White Sox to be on visiting end of Oakland Athletics’ 50-year celebration

It will be interesting to see just how many people show up for the Oakland Athletics ballgame April 17 against the Chicago White Sox.
A half-century of Oakland baseball

This season will mark the 50-year anniversary of the date when the one-time Philadelphia Athletics left their later home in Kansas City, Mo., to find a new residence in the less-glamorous part of the San Francisco Bay Area.

THEIR FIRST BALLGAME in California was played April 17, 1968 against the Baltimore Orioles – Baltimore beat Oakland 4-1, with an attendance of just over 50,000 fans to see their new ball club.

To mark that date, the Athletics plan to play their April 17 ballgame this season, against the White Sox, in front of a crowd that doesn’t have to pay its way into the one-time Oakland-Alameda County Coliseum (I can’t keep track of what the corporate identity of the stadium is now).

Seriously, tickets are being given away for free. Athletics season ticket holders will get their seats up front. Anybody else interested in going to the game can get free tickets from the ball club beginning Wednesday at 10 a.m. (Chicago-time, that is).

Can the Athletics mark the beginning of their most recent chapter in team history (the ball club, like the White Sox, date back to the American League’s founding as a second major league for the 1901 season) with a capacity crowd of free-loaders?

WILL THEY LITERALLY find fans wishing to experience a ballgame without having to pay the often-exorbitant prices that tickets now cost these days?
The first major league ball club to consider Oakland home
I actually wonder if any White Sox fans would think of taking a northern California sojourn that day just to catch a ballgame for free. Some might figure if they can get airfare at a dirt-cheap rate, it could be worth the trip to Oakland in order to see the team.
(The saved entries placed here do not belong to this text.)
Within scalar-relativistic r2SCAN, the Ca + Re system (two neutral atoms in free space) (spin treatment: unrestricted, state: lowest found) is found to have an expectation value of S² at a separation of 2.2 Å of 3.98 and an expectation value of S² at a separation of 2.4 Å of 4.16.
DFT results

monoclinic ZrSnHf2Si2O12 (C2, No. 5), under uniaxial strain of -3% in the [010] direction by LDA => lattice constant a 11.38 Å, lattice parameter b 12.26 Å, c-axis lattice parameter 6.004 Å, theoretical density 3.792 g/cm³, mean nearest-neighbor separation 1.752 Å, shortest center-to-vertex distance in the Sn coordination polyhedron 1.915 Å
H12CuSnN2O6 (P-1), +3% biaxial strain in the (100) plane by PBEsol+D3 => maximum spin magnetic moment on a single atom 0.572 Bohr magnetons
HfZrO4 (I41/a), +1.6% uniaxial strain along [001] by PBE => average transverse strain -0.149 %
trigonal MgSnP2 (P3m1, No. 156) by SevenNet-l3i5 (machine-learned potential) (remark: without LO-TO splitting) => maximum zone-center phonon frequency (no LO-TO splitting) 334 cm^-1
NiSi (Pmmn) by PBEsol => lattice constant a 2.964 Å, lattice parameter b 3.263 Å, c-axis lattice parameter 4.677 Å, theoretical density 6.371 g/cm³, mean nearest-neighbor separation 2.334 Å; vs lab value: a = 3.021 Å (synchrotron powder XRD, on the paper's own axes); NiSi (orthorhombic, Pnma): density 5.97 g/cm³ (calculated from X-ray lattice constants)
orthorhombic TiTaCoAl3 (Amm2, No. 38), biaxially strained by +2.25% in the (010) plane, cell otherwise fixed by PBEsol => density of states N(E) averaged over approximately E_F ± 0.2 eV 0.480 states/eV per atom, strain energy per atom 13.45 meV/atom, average of the two in-plane principal stresses (tension taken as positive) 6.621 GPa
L10 FePt (P4/mmm, No. 123) by EAM (force field) (remark: without LO-TO splitting) => maximum zone-center phonon frequency (no LO-TO splitting) 232 cm^-1
trigonal TiSiO4 (P321, No. 150) by r²SCAN (remark: doubtful: it includes the strain energy of another functional's geometry) => E_form -3.11 eV per atom
orthorhombic PtAg4 (Immm, No. 71) by PBEsol => E_form 0.01 eV per atom
NiRhZnSi (F-43m), at 6 GPa by PET-OMat-S (machine-learned potential) (remark: without LO-TO splitting) => maximum zone-center phonon frequency (no LO-TO splitting) 273 cm^-1
orthorhombic TiTaAl6 (Cmmm, No. 65) by PET-MAD-S 1.6 (machine-learned potential) (remark: without LO-TO splitting) => maximum zone-center phonon frequency (no LO-TO splitting) 373 cm^-1
trigonal ordered Cd0.5Mg0.5S0.5Se0.5 (P3m1, No. 156) by PBE => average electron effective mass 0.17 m_e
rhombohedral Ti3VWC5 (R3m, No. 160), +3% [0001]/[1-100] shear strain by PBE => calculated energy gap 0.00 eV
rock-salt NbC by r²SCAN => density of states N(E) averaged over approximately E_F ± 0.2 eV 0.352 states/eV per atom, ⟨v_F⟩ 8.482 10⁵ m/s
Ru2Rh (Cmcm), -0.8% uniaxial strain along [100] by PBEsol => density of states N(E) averaged over approximately E_F ± 0.2 eV 0.854 states/eV per atom, strain energy per atom 1.385 meV/atom, uniaxial stress (+ tensile, − compressive) -4.108 GPa
trigonal Ge3SSeTe (P3m1, No. 156) by WC (remark: doubtful: it includes the strain energy of another functional's geometry) => E_form -0.19 eV per atom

Or just have a California adventure – although I suspect many will prefer to think of it as a San Francisco-area trip rather than a journey to Oakland; a city that has many people speculating whether they will lose their ball club what with the ongoing quarrels over the need for a new stadium and an inability to find a northern California community capable (or even willing) of financing such a deal.
The game nobody saw -- April 29, 2015

I do find one oddity in this situation – that it would manage to include the White Sox in a second fluke ballgame involving odd attendance.

THE WHITE SOX would get to be the visiting team in a game with no cash receipts (although I’m sure Athletics’ concessions will be pushed extra heavy to produce some sort of revenue from that date).

Just like on April 29, 2015. That date was when the White Sox were in Baltimore to play the Orioles and the attendance that date was zero. As in nobody was in the stands. The regulation game was played before nobody.

Now before we get any lame gags about White Sox attendance, keep in mind that game was played at a time when there was racial unrest in Baltimore and officials restricted movement from place to place.

Which caused the Orioles to decide to not even let fans into the ballpark, so that they wouldn’t have to worry about trying to travel there and get back home safely.

IT WOULD PUT the White Sox in a second so-called historic situation while playing games on the road.

I do find a couple of things interesting about that “first ballgame” in Oakland some five decades ago. Although the Athletics had finished in 10th (and last) place in the American League their last year in Kansas City, Sal Bando, Bert Campaneris and Reggie Jackson (stars of the Fightin’ A’s teams of the early-to-mid 1970s) were already with the team for that first Oakland game.
Future Hall of Fame mgr. was pinch-hitter

Further evidence that a rebuild that develops future stars such as what the White Sox are trying to pull off these days could work? Let’s hope so.

There was even a pinch-hitting appearance in that first game by none other than Tony LaRussa, who was a totally forgettable ballplayer but went on to begin a Hall of Fame managerial career with the White Sox.